Published on June 22, 2012 by CMT News

Joe Walsh and Luke Bryan
Joe Walsh’s musical vision proved to be a perfect fit for the latest episode
of CMT Crossroads.

“To
me, country with a little rock ‘n’ roll sprinkled on top of it is really powerful,” he told CMT
Insider
, “and I absolutely approve of everybody that signed up.”

That all-star list includes Luke
Bryan
, Kenny Chesney, Sara
Evans
, Billy Gibbons of ZZ Top, Hunter
Hayes
and Brad Paisley. CMT Crossroads: Joe Walsh Friends
airs Saturday (June 23) at 10 a.m. and 11 p.m. ET/PT.

“It makes me feel great that [these artists] are going to play
my music and it makes me feel humble,” Walsh noted before the taping in Nashville in May. “And right now, the only person
I’m worried about is me — holding up my end of it.”

Of course, Walsh has held his own as a guitarist, singer and songwriter
since gaining national prominence in the late ’60s as a member of the James Gang. Solo success followed, and he later became
a member of the Eagles, often heralded as heroes for country’s current generation.
Their landmark 1976 album Hotel California has sold more than 16 million copies. Walsh co-wrote one of its most enduring
tracks, “Life in the Fast Lane.”

Asked if he had an inkling about the influence the Eagles would have on future generations
of country artists, Walsh said he never thought about it back then.

“I’m still kind of getting used to it,” he said.
“We knew that Hotel California was good … but it affected more people on the planet than we ever dreamed of. In retrospect,
it’s good that we didn’t know any of that because we were in a very creative phase and we managed to get that recorded.”

Although
he tours with the Eagles during their reunion shows, Walsh is also focused on his solo career. His new album, Analog Man,
is his first one in 20 years. His solo hits include “Rocky Mountain Way,” “All Night Long” and “A Life of Illusion.”

Bryan
said he remembers hearing Walsh’s clever 1978 solo hit “Life’s Been Good” in high school. “And I don’t even know in Georgia
if we knew what a Maserati was,” Bryan joked.

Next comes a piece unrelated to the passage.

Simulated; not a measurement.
{"formula": "CrHfF6", "space_group": "I4/mmm", "property": "orbital make-up of the electronic states", "method": {"name": "r²SCAN+U (U = 1 eV on Cr), with Löwdin's projections of the states", "program": "our DFT code", "known_error": "In our tests on eleven compounds of Cr to Ni, VASP's U, which acts on other orbitals than our DFT code's, gave the d states 1 to 9 points more of the valence edge, in one made the lowest empty state another band's, and moved the d states' centre up by up to 0.4 eV and the anion's p down by up to 0.6 in the five where those were compared, while another choice of orbitals often changes a share by 10 to 60% of itself."}, "notes": ["Our DFT code projects the states on free atoms' orbitals, made orthogonal by Löwdin's method, and our own script averages over energy, so counts and shares are approximate.", "A shell's centre is the mean energy of the middle 80% of its filled states, over all its element's atoms, and its marks are the means around their 10% and 90% points. Its count includes its share of the bonds, so a formally empty shell has one too.", "What a shell has below the lowest energy that is counted, as in the 2s bands of N, O and F, is left out, so its count can be short.", "Energies are from the valence-band top, and states are counted down to −12 eV. A shell may have gaps between its marks, so its centre is a mean and needn't be a level. Weight in a distant band can pull a mark far out, and the centre too.", "The U lowers the filled states of the shell that it acts on and raises the empty ones, so these figures depend on its size.", "The shares of the highest filled and the lowest empty state are means over any states that are degenerate with them. Those within 0.3 eV can differ, since a flatter band nearby can outweigh that state.", "The rest of the states lies in shells that aren't named, such as most elements' outer s, or in no orbital, as between the atoms. Most metals' empty p shells aren't projected on, so their neighbours' counts and shares take in part of that weight.", "These states are calculated without spin–orbit coupling, which would split Hf 5d.", "The remaining notes are on the crystal's structure and ground state.", "In our tests on five chlorides and bromides, the gap in r²SCAN with a U was up to 1.5 eV too narrow. We have tested no fluoride, whose gap may be several eV too narrow.", "r²SCAN+U can choose the wrong magnetic order, or give one to a crystal that really has none.", "With a U, an order of the d orbitals can distort a crystal far more than it really does."], "caution": "The crystal's structure or ground state is in some doubt; see the notes after the results.", "values": {"filled_shells": {"Cr 3d": {"electrons_per_atom": 4.2, "centre_eV": -1.81, "lower_mark_eV": -6.9, "upper_mark_eV": -0.1}, "Hf 5d": {"electrons_per_atom": 1.4, "centre_eV": -7.42, "lower_mark_eV": -8.7, "upper_mark_eV": -6.1}, "F 2p": {"electrons_per_atom": 5.6, "centre_eV": -6.51, "lower_mark_eV": -8.1, "upper_mark_eV": -5.4}}, "shares_within_0.3_eV_of_the_valence_band_top_percent": {"Cr 3d": 83, "F 2p": 9, "Hf 5d": 1, "the rest": 7}, "shares_within_0.3_eV_of_the_conduction_band_bottom_percent": {"Cr 3d": 81, "F 2p": 8, "Hf 5d": 2, "the rest": 8}, "shares_of_the_highest_filled_state_percent": {"Cr 3d": 81, "F 2p": 13, "the rest": 6}, "shares_of_the_lowest_empty_state_percent": {"Cr 3d": 82, "F 2p": 5, "Hf 5d": 4, "the rest": 9}}, "structure": {"cell": {"a": 5.682, "c": 8.569}, "sites": [["Cr", "2a", 0, 0, 0], ["Hf", "2b", 0, 0, 0.5], ["F", "4e", 0, 0, 0.2693], ["F", "8h", 0.2495, 0.2495, 0]], "relaxed_in": "r²SCAN+U (U = 1 eV on Cr)", "starting_structure": "a guess, made by putting other elements into another crystal's structure, and relaxing or resizing it with learned potentials"}, "ground_state": {"method": "r²SCAN+U", "program": "our DFT code", "energy_above_hull_meV_per_atom": 34, "magnetic_order": "antiferromagnetic"}, "notes_on_the_results": {"notes": ["The remaining notes are on the crystal's structure and ground state.", "The crystal's relaxation began in space group Fm-3m with 8 atoms in the primitive cell, and didn't keep that symmetry.", "The lowest calculated mixture of competing phases rests on the fitted energy of Cr, with which that metal's compounds are usually off by 0.1 eV for each of its atoms, and seldom by over 0.3. Alloys and other metal-rich compounds of Cr are left out in r²SCAN+U, and one of them might lower the mixture.", "The electrons with a U may settle in several states, and this is the lowest that a search found in this cell."]}, "run_times": {"this_property": ["Our DFT code, r²SCAN+U single point with density of states (16 atoms, 75 k-points, 700-point k-mesh for the density of states, spin-polarised): 44 s on 16 vCPUs (AMD EPYC)."]}}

“I think what works with he and I is, I like to have that little bit
of humor leak over into my songs,” Bryan added. “Even with ‘Life’s Been Good,’ he’s not really taking himself that seriously.
I think that’s what makes him endearing to his fans. He’s having fun with his music, and I think fans want that in an artist.
I think you have to be serious and have that side of you, but I think you have to let your hair down and have fun with it,
too.”

Evans said she ranks the Eagles in her Top 5 among the “all-time most incredible bands or artists.” She also
spoke about the “huge, huge influence” of their music on the country genre as well as her own music.

“Essentially they
are country music because they are all about that beautiful three-part harmony, incredible lyrics and beautiful love songs,”
she said.

Gibbons said he’s been waiting a long time to share the stage with Walsh and spoke highly of Walsh’s prowess
on all types of guitars.

“I like his delivery, his tone,” he said. “It sits in a sweet spot. And for a guy that has
played Les Pauls to Fenders and everything in between, it doesn’t really matter what he picks up, he manages to make it his
own,” he said.

Hayes noted, “I hear a lot of Eagles stuff in country music. I think they pioneered a sound that a lot
of people have tried to duplicate since then. I think in the attempt we’ve come out with a lot of different results, never
quite like it. And, of course, there never will be.”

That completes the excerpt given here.